**Task to complete:**
Using the text on Minorthird, answer the following questions.
1. What is Minorthird a collection of methods for learning to do?
2. In what is a collection of documents stored?
3. How many TextLabels can annotate a single TextBase, if necessary: only one, or multiple?

#### Text ####

<body>
Minorthird is a collection of methods for learning to extract
entities and categorize text.
<p>Some basic concepts: in Minorthird, a collection of documents
are stored in a {@link edu.cmu.minorthird.text.TextBase}.
Annotations about these documents are stored in a corresponding
{@link edu.cmu.minorthird.text.TextLabels} object. Each
annotation asserts a category or property for a word, a document,
or a subsequence of words (aka a {@link
edu.cmu.minorthird.text.Span}). TextLabels stored information
from many sources: they might hold annotations produced by human
labelers (perhaps using a GUI tool like the {@link
edu.cmu.minorthird.text.gui.TextBaseEditor}) or, annotations
produced by a hand-writted program, or annotations produced by a
learned program. Multiple TextLabels can annotate a single
TextBase, if necessary.

#### Provided material ####

Relaxed structures: Tl2MnSnTe4

Films of Tl2MnSnTe4 with (100) faces were cut to different thicknesses. Each has the bulk's composition, and bare surfaces. The in-plane lattice was held at the bulk's, and all atoms relaxed.

The (100) surface of Tl2MnSnTe4 (I-42m), 4.2 Å film, spin-polarized, not the ground state, relaxed in HSE06:
8
Lattice="8.6413 0 0 0 7.1593 0 0 0 16.0405" pbc="T T F"
Te 2.738 1.755 6.58
Te 5.904 5.404 6.58
Tl 0 0 8.02
Sn 4.321 0 8.02
Tl 0 3.58 8.02
Mn 4.321 3.58 8.02
Te 5.904 1.755 9.46
Te 2.738 5.404 9.46

The (100) surface of Tl2MnSnTe4 (I-42m), 4.2 Å film, spin-polarized, not the ground state, relaxed in PBEsol:
8
Lattice="8.4088 0 0 0 6.8996 0 0 0 16.0405" pbc="T T F"
Te 2.641 1.754 6.553
Te 5.768 5.145 6.553
Tl 0 0 8.02
Sn 4.204 0 8.02
Tl 0 3.45 8.02
Mn 4.204 3.45 8.02
Te 5.768 1.754 9.488
Te 2.641 5.145 9.488

The (100) surface of Tl2MnSnTe4 (I-42m), 4.2 Å film, spin-polarized, not the ground state, relaxed in r2SCAN:
8
Lattice="8.6598 0 0 0 7.1245 0 0 0 16.0405" pbc="T T F"
Te 2.742 1.768 6.583
Te 5.918 5.356 6.583
Tl 0 0 8.02
Sn 4.33 0 8.02
Tl 0 3.562 8.02
Mn 4.33 3.562 8.02
Te 5.918 1.768 9.458
Te 2.742 5.356 9.458

The (100) surface of Tl2MnSnTe4 (I-42m), 8.4 Å film, spin-polarized, not the ground state, relaxed in HSE06:
16
Lattice="8.6413 0 0 0 7.1593 0 0 0 20.2492" pbc="T T F"
Te 2.744 1.761 6.44
Te 5.897 5.398 6.44
Sn 4.321 0 7.815
Mn 4.321 3.58 7.831
Tl 0 0 8.215
Tl 0 3.58 8.233
Te 5.8 1.749 9.421
Te 2.841 5.411 9.421
Te 1.479 1.831 10.829
Te 7.162 5.328 10.829
Tl 4.321 0 12.016
Tl 4.321 3.58 12.034
Mn 0 0 12.419
Sn 0 3.58 12.434
Te 7.065 1.818 13.809
Te 1.577 5.341 13.809

The (100) surface of Tl2MnSnTe4 (I-42m), 8.4 Å film, spin-polarized, not the ground state, relaxed in PBEsol:
16
Lattice="8.4088 0 0 0 6.8996 0 0 0 20.2492" pbc="T T F"
Te 2.646 1.784 6.516
Te 5.763 5.116 6.516
Sn 4.204 0 7.908
Mn 4.204 3.45 7.963
Tl 0 0 8.18
Tl 0 3.45 8.196
Te 5.704 1.745 9.519
Te 2.704 5.154 9.519
Te 1.5 1.705 10.73
Te 6.909 5.195 10.73
Tl 4.204 0 12.053
Tl 4.204 3.45 12.069
Mn 0 0 12.286
Sn 0 3.45 12.341
Te 6.85 1.666 13.734
Te 1.559 5.234 13.734

The (100) surface of Tl2MnSnTe4 (I-42m), 8.4 Å film, spin-polarized, not the ground state, relaxed in r2SCAN:
16
Lattice="8.6598 0 0 0 7.1245 0 0 0 20.2492" pbc="T T F"
Te 2.749 1.778 6.437
Te 5.911 5.346 6.437
Sn 4.33 0 7.806
Mn 4.33 3.562 7.83
Tl 0 0 8.216
Tl 0 3.562 8.234
Te 5.812 1.763 9.414
Te 2.848 5.362 9.414
Te 1.482 1.799 10.835
Te 7.178 5.325 10.835
Tl 4.33 0 12.015
Tl 4.33 3.562 12.033
Mn 0 0 12.419
Sn 0 3.562 12.443
Te 7.079 1.784 13.812
Te 1.581 5.341 13.812

The (100) surface of Tl2MnSnTe4 (I-42m), 12.6 Å film, spin-polarized, not the ground state, relaxed in HSE06:
24
Lattice="8.6413 0 0 0 7.1593 0 0 0 24.4579" pbc="T T F"
Te 2.769 1.76 6.422
Te 5.872 5.399 6.422
Sn 4.321 0 7.836
Mn 4.321 3.58 7.845
Tl 0 0 8.084
Tl 0 3.58 8.099
Te 5.825 1.752 9.407
Te 2.817 5.407 9.407
Te 1.507 1.819 10.712
Te 7.135 5.341 10.712
Mn 0 0 12.229
Tl 4.321 0 12.229
Sn 0 3.58 12.229
Tl 4.321 3.58 12.229
Te 7.135 1.819 13.745
Te 1.507 5.341 13.745
Te 2.817 1.752 15.051
Te 5.825 5.407 15.051
Tl 0 0 16.374
Tl 0 3.58 16.359
Sn 4.321 0 16.622
Mn 4.321 3.58 16.612
Te 5.872 1.76 18.036
Te 2.769 5.399 18.036

The (100) surface of Tl2MnSnTe4 (I-42m), 12.6 Å film, spin-polarized, not the ground state, relaxed in PBEsol:
24
Lattice="8.4088 0 0 0 6.8996 0 0 0 24.4579" pbc="T T F"
Te 2.667 1.778 6.531
Te 5.742 5.122 6.531
Sn 4.204 0 7.957
Mn 4.204 3.45 7.992
Tl 0 0 8.146
Tl 0 3.45 8.165
Te 5.722 1.755 9.534
Te 2.687 5.145 9.534
Te 1.517 1.672 10.698
Te 6.892 5.228 10.698
Mn 0 0 12.229
Tl 4.204 0 12.229
Sn 0 3.45 12.229
Tl 4.204 3.45 12.229
Te 6.892 1.672 13.76
Te 1.517 5.228 13.76
Te 2.687 1.755 14.924
Te 5.722 5.145 14.924
Tl 0 0 16.312
Tl 0 3.45 16.293
Sn 4.204 0 16.501
Mn 4.204 3.45 16.466
Te 5.742 1.778 17.927
Te 2.667 5.122 17.927

The (100) surface of Tl2MnSnTe4 (I-42m), 12.6 Å film, spin-polarized, not the ground state, relaxed in r2SCAN:
24
Lattice="8.6598 0 0 0 7.1245 0 0 0 24.4579" pbc="T T F"
Te 2.775 1.775 6.41
Te 5.885 5.349 6.41
Sn 4.33 0 7.82
Mn 4.33 3.562 7.834
Tl 0 0 8.081
Tl 0 3.562 8.096
Te 5.834 1.767 9.394
Te 2.826 5.357 9.394
Te 1.51 1.782 10.714
Te 7.15 5.342 10.714
Mn 0 0 12.229
Tl 4.33 0 12.229
Sn 0 3.562 12.229
Tl 4.33 3.562 12.229
Te 7.15 1.782 13.744
Te 1.51 5.342 13.744
Te 2.826 1.767 15.064
Te 5.834 5.357 15.064
Tl 0 0 16.377
Tl 0 3.562 16.362
Sn 4.33 0 16.637
Mn 4.33 3.562 16.624
Te 5.885 1.775 18.048
Te 2.775 5.349 18.048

####

**Solution to the exercise:**
1. Extract entities and categorize text.
2. In a TextBase (edu.cmu.minorthird.text.TextBase).
3. Multiple.